Thanks to a highly anticipated performance by Justin Timberlake and the entry of Australia into the competition, the Eurovision Song Contest is enjoying global attention. So what’s the story of this epic event that is watched by over 200 million people worldwide? Find out on today’s blog!



The Eurovision Song Contest is one of the longest running television shows in the world and celebrated its 61st anniversary this year. The first show aired on 24th May 1956 and since then it has embedded itself in European tradition and is without doubt one of Europe’s most treasured TV shows and a guilty pleasure of many. With six decades of history, well over 1000 songs have been performed on the show by the likes of ABBA, Céline Dion, Cliff Richard and Julio Iglesias. But where did it all begin?

It was started by the European Broadcasting Union (EBU) following a meeting in Monaco in 1955, when Marcel Bezençon, a Frenchman working for the EBU, came up with the idea of an international song contest based on the Italian Festival di Sanremo. It was initially conceived as a technological experiment in live television in the days before satellite TV, YouTube and Netflix but was such a huge success that it continued to air annually in Europe, as well as Australia, Canada, Egypt, Hong Kong, India, Jordan, Korea, New Zealand and the United States in more recent years. It continues to grow every year and if you’re a Eurovision fan then you may have noticed that Australia entered the contest (and performed very well) in the 2015 and 2016 shows, and it is anticipated that other non-EU countries may enter in the future, making it a truly global contest.


The format

In the early years of the competition, as only a small number of countries participated, all acts performed on the big night and then a televote was opened, allowing viewers to vote for their favourite act, with the exception of their own country. The winner of the public vote was crowned champion and the prize was the privilege of hosting the contest the following year. However, as the competition has grown with more countries entering acts (43 countries in total), there are now several knock-out rounds and semi-finals leading up to the main event, and currently only 26 acts perform on the night, although all 43 participating countries can vote for their favorite.

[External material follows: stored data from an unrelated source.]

DFT results

We ran PBEsol0 on Se substituting for O in ferroelectric LiTaO3 (R3c) (1 in 24) and found that its calculated widest DOS gap near the Fermi level EF is 3.723 eV and its calculated HOMO-LUMO gap is 3.723 eV. When undoped LiTaO3 (R3c) is measured, the band gap is 4.7 eV.
We ran vdW-DF-C09 on HgSrAs2O7 (P-1) and found that its calculated widest DOS gap near the Fermi level EF is 1.747 eV and its calculated HOMO-LUMO gap is 1.747 eV.
We ran HSE on the neutral Vac_Si defect in Sn2GeSiO8 (P2/m) (48-atom supercell) and found that its calculated widest DOS gap near the Fermi level EF is 1.671 eV, its M_tot per cell is 4 μ_B and its highest spin moment of any atom is 0.660 μ_B.
We ran HSE on the neutral Sn_Si defect (site 5 of 7) in SnGe4Si7 (P3m1) (36-atom supercell) and found that its calculated widest DOS gap near the Fermi level EF is 0.331 eV and its calculated HOMO-LUMO gap is 0.331 eV.
We ran HSE on a neutral Li vacancy in RbLiCdS2 (I-4m2) (25-atom cell) and found that its calculated widest DOS gap near the Fermi level EF is 3.040 eV and its calculated HOMO-LUMO gap is 0.000 eV.
We ran PBEsol+D3 on Ge substituting for Sb in Al2PSb (I-42d) (1 in 10) and found that its calculated widest DOS gap near the Fermi level EF is 1.074 eV and its calculated HOMO-LUMO gap is 0.000 eV.
When Cd2OS (Cm) is calculated with r²SCAN0, the calculated widest DOS gap near the Fermi level EF is 2.149 eV and the calculated HOMO-LUMO gap is 2.149 eV.
When the neutral Li_i defect in InPt2Hf2Sb (Fdd2) (24-atom supercell) is calculated with HSE, the calculated widest DOS gap near the Fermi level EF is 1.147 eV and the calculated HOMO-LUMO gap is 0.000 eV.
We ran B1WC on a neutral Fe interstitial in Rb2MgFeH6 (P-3m1) (60-atom cell) and found that its calculated widest DOS gap near the Fermi level EF is 1.239 eV, its M_tot per cell is 3.992 μ_B and its highest spin moment of any atom is 2.768 μ_B.
We ran r²SCANh on the Bi_Te defect in TlHgKTe (F-43m) (sublattice concentration 1/8) (remark: doubtful: the k-mesh, or the interpolation on it, may be too coarse) and found that its calculated widest DOS gap near the Fermi level EF is 0.811 eV.
When the P_Ge defect (site 2 of 7) in Sn2Si5Ge7 (P1) (sublattice concentration 1/14) is calculated with GGA-PBEsol, the calculated widest DOS gap near the Fermi level EF is 0.203 eV and the calculated HOMO-LUMO gap is 0.000 eV.
When MoLi2NaF6 (R-3) is calculated with HSE, the calculated widest DOS gap near the Fermi level EF is 4.541 eV, the calculated HOMO-LUMO gap is 4.541 eV and the highest spin moment of any atom is 2.008 μ_B.
When the Ti_Sn defect (site 1 of 2) in SnS2 (R-3m) (sublattice concentration 1/12) is calculated with HSE, the calculated widest DOS gap near the Fermi level EF is 1.387 eV and the calculated HOMO-LUMO gap is 1.387 eV. In the lab, undoped SnS2 (hexagonal, P-3m1) shows a band gap of 2.3 eV.
We ran HSE on Hg3AsS4Cl (P63mc) and found that its calculated widest DOS gap near the Fermi level EF is 2.523 eV and its calculated HOMO-LUMO gap is 2.523 eV. As measured, Hg3AsS4Cl (P63mc) has an optical gap of 2.41 eV (taken as an indirect gap, at room temperature, from a Tauc plot of absorption, on a single crystal).
We ran r²SCAN on Na substituting for Sr in Sr2VPO7 (Cm) (1 in 6) and found that its calculated widest DOS gap near the Fermi level EF is 3.756 eV and its calculated HOMO-LUMO gap is 0.000 eV.
When PtTl2Cl6 (Fm-3m) is calculated with HSE, the calculated widest DOS gap near the Fermi level EF is 3.033 eV and the calculated HOMO-LUMO gap is 3.033 eV.
When HgAcO6I (P312) is calculated with LAK, the calculated widest DOS gap near the Fermi level EF is 2.130 eV and the calculated HOMO-LUMO gap is 2.130 eV.
When Rb substituting for K in CsKZnSn (Amm2) (1 in 8) is calculated with HSE, the calculated widest DOS gap near the Fermi level EF is 0.716 eV and the calculated HOMO-LUMO gap is 0.716 eV.
When Sn substituting for Ga (site 2 of 2) in Ga3Al4BN8 (Cm) (1 in 12) is calculated with HSE12, the calculated widest DOS gap near the Fermi level EF is 2.849 eV, the calculated HOMO-LUMO gap is 1.165 eV, the M_tot per cell is 1 μ_B and the highest spin moment of any atom is 0.112 μ_B.
When wurtz-stannite Cu2MgSiSe4 is calculated with HSE, the calculated widest DOS gap near the Fermi level EF is 2.113 eV and the calculated HOMO-LUMO gap is 2.113 eV.
We ran HSE on the P_O defect (site 1 of 3) in a sheet of SnI2O6F2 (sublattice concentration 1/18) and found that its calculated widest DOS gap near the Fermi level EF is 2.759 eV, its calculated HOMO-LUMO gap is 2.759 eV, its M_tot per cell is 1 μ_B and its highest spin moment of any atom is 0.575 μ_B.
We ran AM05 on the neutral S_Te defect in Ge2TeS2 (Cc) (30-atom supercell) and found that its calculated widest DOS gap near the Fermi level EF is 1.505 eV and its calculated HOMO-LUMO gap is 1.505 eV.
When the neutral Te_i defect in Bi2Ba2O2Te3 (C2/m) (27-atom supercell) is calculated with DD-r²SCANH, the calculated widest DOS gap near the Fermi level EF is 1.137 eV and the calculated HOMO-LUMO gap is 1.137 eV.
We ran HSE on a neutral Se-on-Si antisite in Ba2SiSe5 (Cm) (32-atom cell) (remark: doubtful: the cell, or its vacuum, may be too small for this result) and found that its calculated widest DOS gap near the Fermi level EF is 0.233 eV and its calculated HOMO-LUMO gap is 0.233 eV.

PtP₂ (platinum diphosphide) (C2/c, No. 15), on the lattice of NiP2
functional: DFT (r2SCAN)
average nearest-neighbor distance: 2.148 angstrom
average distance from the Pt site to its 4 nearest neighbors: 2.227 angstrom

ordered Ga₀.₅Al₀.₅P₀.₅Sb₀.₅ (P3m1, No. 156), +2.25% shear strain between [1-100] and [0001]
functional: DFT (PBEsol)
average nearest-neighbor distance: 2.448 angstrom
minimum first-shell coordination distance d_min of Sb: 2.583 angstrom
distance from Sb to its farthest first-shell neighbor: 2.642 angstrom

DFT results

With PET-OMAD-S (machine-learned potential), we obtain for Nb$_2$AsP (#8) a bulk modulus of 167 GPa.

With PBE+D3, we obtain for ε-Ag$_3$Sn (#59) a density of states within about 0.2 eV of the Fermi level of 0.289 states/eV per atom.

Simulation summary

formula  symmetry  functional  result  lab value
half-Heusler NbIrGe  -  PBEsol  shear modulus (Hill average) 79.79 GPa; Young's modulus (Hill average) 212.2 GPa; elastic constant C11 286.9 GPa; elastic constant C12 168.3 GPa; elastic constant C44 97.36 GPa  -
CsAlH$_{4}$  #216  PET-OMAD-S (machine-learned potential)  shear modulus (Hill average) 4.91 GPa; Young's modulus (Hill average) 12.26 GPa; elastic constant C11 19.96 GPa; elastic constant C12 2.20 GPa; elastic constant C44 3.23 GPa; Poisson's ratio (Hill average) 0.248  -
Ta$_{3}$Mo$_{5}$  #5  EAM (force field)  shear modulus (Hill average) 99.54 GPa; Young's modulus (Hill average) 261.8 GPa; Poisson's ratio (Hill average) 0.315; longitudinal speed of sound in a polycrystal 5.340 km/s; transverse speed of sound in a polycrystal 2.774 km/s; elastic Debye temperature 363.7 K  -
C  #227  PET-OMAD-S (machine-learned potential)  shear modulus (Hill average) 471.1 GPa; Young's modulus (Hill average) 1031 GPa; elastic constant C11 960.4 GPa; elastic constant C12 155.8 GPa; elastic constant C44 523.4 GPa; Poisson's ratio (Hill average) 0.095  shear modulus 532.6 GPa (diamond, single crystal, GHz-ultrasonic interferometry), Young's modulus 1000 GPa (diamond, type IIa), C11 1076 GPa (diamond, single crystal, 293 K, ultrasonic), C12 124 GPa (diamond, single crystal, 298 K), C44 576 GPa (diamond, 300 K), Poisson's ratio 0.07 (diamond, 298 K)
ScIn$_{2}$Al  #123  PET-OMAD-S (machine-learned potential)  shear modulus (Hill average) 35.37 GPa; Young's modulus (Hill average) 90.61 GPa; elastic constant C11 114.8 GPa; elastic constant C12 44.19 GPa; elastic constant C13 47.53 GPa; elastic constant C33 112.6 GPa  -
Lu$_{2}$C$_{3}$N$_{6}$  #12  SevenNet-0 (machine-learned potential)  shear modulus (Hill average) 42.44 GPa; Young's modulus (Hill average) 113.3 GPa; Poisson's ratio (Hill average) 0.335; longitudinal speed of sound in a polycrystal 5.417 km/s; transverse speed of sound in a polycrystal 2.698 km/s; elastic Debye temperature 391.9 K  -
SrSiSO$_{6}$  #149  PBEsol  shear modulus (Hill average) 79.15 GPa; Young's modulus (Hill average) 200.4 GPa; elastic constant C11 343.5 GPa; elastic constant C12 110.7 GPa; elastic constant C13 59.81 GPa  -
Ir4Sb3AsTe4  Cm  MACE-MPA-0 (machine-learned potential)  shear modulus (Hill average) 65.63 GPa; Young's modulus (Hill average) 167.7 GPa; highest zone-centre vibration of the computed cell 211.5 cm⁻¹; energy of mixing from IrAsTe and IrSbTe in the Pmn21 structure 13.18 meV/atom; Poisson's ratio (Hill average) 0.278; longitudinal speed of sound in a polycrystal 4.527 km/s  -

Simulation summary

hexagonal YPdAl [P-62m, No. 189]
functional: DFT (PBE)
DOS within ~0.2 eV of EF: 0.728 states/eV per atom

sodium calcium aluminum arsenide Na₃Ca₃AlAs₄ (P6₃mc) by r²SCAN+rVV10 => shear modulus 24 GPa, Young's modulus 60 GPa
BiSbTe₃ (011̄8) surface (R3m) by r²SCAN+rVV10 => surface energy 0.35 J/m²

Another change to the format in recent years has been the use of national juries, who professionally judge the acts, with their votes being added to the public vote. These panels were brought in to try to negate political voting, whereby neighboring countries voted for one another, as this was beginning to ruin the results of the show. In a twist to the 2016 contest, the votes of the national juries were presented first by representatives from each participating country, with the televoting points then being added and announced by the show hosts. This new system added a lot more excitement to the results show, culminating in the unexpected triumph of Ukraine with the song “1944” performed by Jamala!


Notable winners

The wonderful thing about Eurovision is the diversity and the winning country each year is no exception – it is rare for the same country to win two years running. That said, there has been the notable exception of Ireland, who won in 1992, 1993 and 1994, as well as 1996!

Individual notable winners include ABBA, who won with “Waterloo” in 1974 for Sweden; Céline Dion, who won in 1988 for Switzerland; Lulu and Bucks Fizz, who won for the UK in 1969 and 1981, respectively; and Conchita Wurst, who won in 2014 for Austria with “Rise Like a Phoenix”.


Why watch it

While some of the entries are…ermm…unique, the production is absolutely flawless, with spectacular lighting, special effects and high-energy performances that will keep you enthralled! Even if some of the songs aren’t to your taste, it is a highly entertaining show, with diverse music that often reflects the mood of Europe and the varying cultures of the European countries, and there is no doubt that every year the host country puts an enormous effort into making every performance memorable. So, if you haven’t seen Eurovision before, be sure to tune in next year!